Though of course it's actually your and Andrea's and Chris's work,
just played around with by me; I don't know what the order of
signoffs should be in the end.
What it mainly lacks is a Documentation file, and more statistics in
sysfs: though we can already see how much is being merged, we don't
see any comparison against how much isn't.
But if you still like the patch below, let's advance to splitting
it up and getting it into mmotm: I have some opinions on the splitup,
I'll make some suggestions on that tomorrow.
You asked for a full diff against -rc2, but may want some explanation
of differences from what I sent before. The main changes are:-
A reliable PageKsm(), not dependent on the nature of the vma it's in:
it's like PageAnon, but with NULL anon_vma - needs a couple of slight
adjustments outside ksm.c.
Consequently, no reason to go on prohibiting KSM on private anonymous
pages COWed from template file pages in file-backed vmas.
Most of what get_user_pages did for us was unhelpful: now rely on
find_vma and follow_page and handle_mm_fault directly, which allow
us to check VM_MERGEABLE and PageKsm ourselves where needed.

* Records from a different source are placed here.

Computed values

compound & symmetry & case & measured & method & result \\
\hline
Hf2Nb2CN2 & C2 & - & - & DFT-r2SCAN & cell length a 6.341 Å; lattice constant b 8.952 Å; c lattice constant 4.444 Å \\
GeSe2 & C2/m, No. 12 & point defect Cl_Se, 1 in 24 & - & r2SCAN+D3(BJ) & cell length a 11.04 Å; lattice constant b 6.135 Å; c lattice constant 6.200 Å; doped-site bond distance d_avg, averaged over the 2 nearest neighbours 2.451 Å; per-atom volume change ΔV/V_0 -0.908 % \\
TaZr2HfS8 & C2/m, No. 12 & point defect Se_S (site 3 of 4), 1 in 16 & - & r2SCAN+D3(BJ) & cell length a 24.36 Å; lattice constant b 3.579 Å; c lattice constant 6.217 Å; doped-site bond distance d_avg, averaged over the 3 nearest neighbours 2.665 Å; per-atom volume change ΔV/V_0 0.818 % \\
Ni2AgAl3 & P3m1 & - & - & DFT-r2SCAN & cell length a 2.777 Å; c lattice constant 12.39 Å; crystal density 6.145 g/cc; mean nearest-neighbor separation 2.486 Å; shortest interatomic distance d_min 2.405 Å \\
V2MgO4 & I41/amd, No. 141 & - & - & DFT-r2SCAN & cell length a 5.854 Å; c lattice constant 8.577 Å \\
In4NAs3 & P21, No. 4 & point defect Al_In (site 2 of 4), 1 in 16 & - & DFT-r2SCAN & cell length a 7.098 Å; lattice constant b 7.055 Å; c lattice constant 7.157 Å; doped-site bond distance d_avg, averaged over the 2 nearest neighbours 1.973 Å; per-atom volume change ΔV/V_0 -1.430 % \\
Au7InGe2 & I4/mmm, No. 139 & point defect Ni_Au (4-fold site), 7.14% Ni & - & DFT-r2SCAN & cell length a 4.370 Å; c lattice constant 19.38 Å; doped-site bond distance d_avg, averaged over the 4 nearest neighbours 2.444 Å; per-atom volume change ΔV/V_0 -2.574 % \\
Ga2Sr3As4 & C2/c, No. 15 & - & - & DFT-r2SCAN & cell length a 13.55 Å; lattice constant b 10.52 Å; c lattice constant 6.838 Å \\
MoNb2HfC4 & C2/m, No. 12 & - & - & DFT-r2SCAN & cell length a 10.50 Å; lattice constant b 3.166 Å; c lattice constant 5.516 Å; crystal density 9.348 g/cc; mean nearest-neighbor separation 2.213 Å; β (conventional cell) 99.99 ° \\
A15 Nb3Te & - & point defect I_Te, 1 in 8 & - & DFT-r2SCAN & cell length a 5.270 Å; doped-site bond distance d_avg, averaged over the 12 nearest neighbours 2.956 Å; per-atom volume change ΔV/V_0 0.052 % \\
Bi3Ba4KO & Fmmm, No. 69 & point defect Eu_Ba, 1 in 16 & - & DFT-PBEsol & cell length a 12.58 Å; lattice constant b 12.61 Å; c lattice constant 16.49 Å; average nearest-neighbor distance at the doped site 2.243 Å; per-atom volume change ΔV/V_0 -1.105 % \\
Ga4Pd3Y & P4/mmm, No. 123 & point defect Zn_Ga, 1 in 16 & - & DFT-r2SCAN & cell length a 4.101 Å; c lattice constant 8.584 Å; doped-site bond distance d_avg, averaged over the 4 nearest neighbours 2.559 Å; per-atom volume change ΔV/V_0 -0.069 % \\
PtSeTe & C2/m, No. 12 & - & - & r2SCAN+D3(BJ) & cell length a 12.50 Å; lattice constant b 3.892 Å; c lattice constant 12.42 Å \\
Mo7TaN8 & Cm, No. 8 & - & - & DFT-r2SCAN & cell length a 10.06 Å; lattice constant b 5.751 Å; c lattice constant 5.629 Å \\
Ga2In2P3Sb & P3m1, No. 156 & - & - & DFT-r2SCAN & cell length a 4.108 Å; c lattice constant 13.73 Å \\
Na2H4BO4Cl & P4/nmm, No. 129 & - & a = 7.26, c = 4.847 Å (diffraction) & DFT-r2SCAN & cell length a 7.222 Å; c lattice constant 4.799 Å \\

Which eliminates the separate is_present_pte checks, and spares us
from wasting rmap_items on absent ptes.
Which then drew attention to the hyperactive allocation and freeing
of tree_items, "slabinfo -AD" showing huge activity there, even when
idling. It's not much of a problem really, but might cause concern.

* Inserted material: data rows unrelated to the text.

Computed values

Formula & Symmetry & Functional & Remark & Energy relative to the F222 order [meV/atom] \\
\hline
TiNiAl4 & P-1 & r2SCAN+rVV10 & doubtful: it includes the strain energy of another functional's geometry & -104.1 \\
DFT results

- Na$_{2}$HF [#123]: SevenNet-l3i5+D3(BJ) (machine-learned potential) volume per atom 12.6 Å^3/atom
- ordered Cd$_{0.25}$Mg$_{0.25}$Zn$_{0.5}$S$_{0.75}$Se$_{0.25}$ [#8]: PET-OMAD-S (machine-learned potential) volume per atom 22.1 Å^3/atom
- MnGaGe [P4/nmm]: PBE volume per atom 15.2 Å^3/atom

And revealed that really those tree_items were a waste of space, can
be packed within the rmap_items that pointed to them, while still
keeping to the nice cache-friendly 64-byte or 32-byte rmap_item.
(If another field needed later, can make rmap_list singly linked.)

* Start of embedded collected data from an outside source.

Simulation summary

PET-OMat-S (machine-learned potential) run on MgZn3O4 (space group P3m1) (remark: without LO-TO splitting) finished: ω_max(Γ) = 574 cm^-1
LDA+SOC run on rock-salt ScP (space group Fm-3m) (remark: without LO-TO splitting) finished: ω_max(Γ) = 333 cm^-1
non-SCC DFTB (tight binding) run on silicon dioxide (space group P6322) (remark: without LO-TO splitting) finished: ω_max(Γ) = 1241 cm^-1 [experimental value: SiO2 (P42/mnm): highest zone-centre phonon 966.2 cm⁻¹ (Raman)]
PET-OMAD-S (machine-learned potential) run on Ba5Ge3H (space group I4/mcm) (remark: without LO-TO splitting) finished: ω_max(Γ) = 705 cm^-1
PBE run on TaS2, sheet (remark: without LO-TO splitting) finished: ω_max(Γ) = 385 cm^-1
PBEsol run on tetragonal strontium dicarbide (remark: without LO-TO splitting) finished: ω_max(Γ) = 1839 cm^-1 [experimental value: highest zone-centre phonon 1847 cm⁻¹ (powder, Raman)]
MACE-MPA-0 (machine-learned potential) run on MnFe2Pt9 (space group P4/mmm) (remark: without LO-TO splitting) finished: ω_max(Γ) = 200 cm^-1
PET-MAD-S 1.6 (machine-learned potential) run on In2GaAl2As5 (space group R3m) (remark: without LO-TO splitting) finished: ω_max(Γ) = 375 cm^-1
MACE-MPA-0 (machine-learned potential) run on Ga6P5As (space group Cm) (remark: without LO-TO splitting) finished: ω_max(Γ) = 402 cm^-1
PET-OMat-S (machine-learned potential) run on Hf2ZrCr2N5 (space group I4/mmm) (remark: without LO-TO splitting) finished: ω_max(Γ) = 612 cm^-1
PET-OMAD-S+D3(BJ) (machine-learned potential) run on HgZnS2 (space group P3m1), +0.5% biaxial strain in the (10-10) plane (remark: without LO-TO splitting) finished: ω_max(Γ) = 337 cm^-1
PBEsol run on magnesia (space group P42/mnm), on the lattice of ZnO (remark: without LO-TO splitting) finished: ω_max(Γ) = 613 cm^-1 [experimental value: unstrained MgO (rocksalt, Fm-3m): highest zone-centre phonon 396.5 cm⁻¹ (single crystal, 295 K, infrared reflectance)]
PBEsol run on indium monotelluride, 2D form (remark: without LO-TO splitting) finished: ω_max(Γ) = 206 cm^-1
PET-MAD-S 1.6 (machine-learned potential) run on TiSiC2 (space group P3m1), -1% uniaxial strain along [0001] (remark: without LO-TO splitting) finished: ω_max(Γ) = 790 cm^-1
RPBE run on h-scandium mononitride (remark: without LO-TO splitting) finished: ω_max(Γ) = 487 cm^-1 [experimental value: ScN (Fm-3m): highest zone-centre phonon 340.7 cm⁻¹ (film, spectroscopic ellipsometry)]
LAK run on ZB gallium(III) arsenide (remark: without LO-TO splitting) finished: ω_max(Γ) = 259 cm^-1 [experimental value: highest zone-centre phonon 268.2 cm⁻¹ (far-infrared ellipsometry)]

mremap move issue sorted, in simplest COW-breaking way. My previous
code to unmerge according to rmap_item->stable was racy/buggy for
two reasons: ignore rmap_items there now, just scan the ptes.
ksmd used to be running at higher priority: now nice 0.
Moved mm_slot hash functions together; made hash table smaller
now it's used less frequently than it was in your design.
More cleanup, making similar things more alike.